František Procházka’s quintessentially roguish anti-hero Kašpar Rucký is emblematic of a personality who, it appears, recognizes no cultural, ethnic, nor national divides. Though his circumstances are unique, Mr Rucký is an anti-establishment figure, an opportunist, even a philanderer, whose multi-faceted persona is mirrored by the figures of Till Eulenspiegel, the Good Soldier Schweik, and by the fanciful self-aggrandizement of Háry János, not to mention Janácek’s own Mr Broucek who, we are told, undertakes an excursion to the moon, with a little help from the poet and author—Procházka again—who compiled the libretto of the opera.

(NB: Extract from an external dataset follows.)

In experiments on SiO2 (phase not stated), the mean surface energy is 0.307 J/m² (silica).
Task: estimate the PBE result for the (100) facet of rutile-type silica (12.6 Å film) (remark: doubtful: it includes the strain energy of another functional's geometry).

Specific details, of time, place and personage matter little; Kašpar Rucký was favoured at the Imperial table, and knew the mystery of the philosopher’s stone. As a voyeur, he was incorrigible, standing at keyholes and lifting the curtains even on the Emperor’s private chamber—like Strauss’s Till, Mr Rucký reaps his just reward when hanged for his misdemeanours! But like Strauss’s mischievous but eternally lovable villain, his soul, it seems, is immortal. Janácek’s setting of Kašpar Rucký
, for female voices with soprano solo, was written in 1916 and published in 1925.
Kašpar Rucký is but one of a significant group of choral works written following the dissolution in 1914 of the famous Moravian Teachers’ Male Chorus, founded in 1906 by Ferdinand Vach, who continued as its conductor until most of its members were conscripted into military service with the outbreak of the Great War. Vach was encouraged to maintain the choral tradition which under his leadership had become a major focus of Moravian musical culture, and resolved to re-form the chorus using exclusively female voices and with the same high degree of artistic idealism and the same pursuit of excellence as before.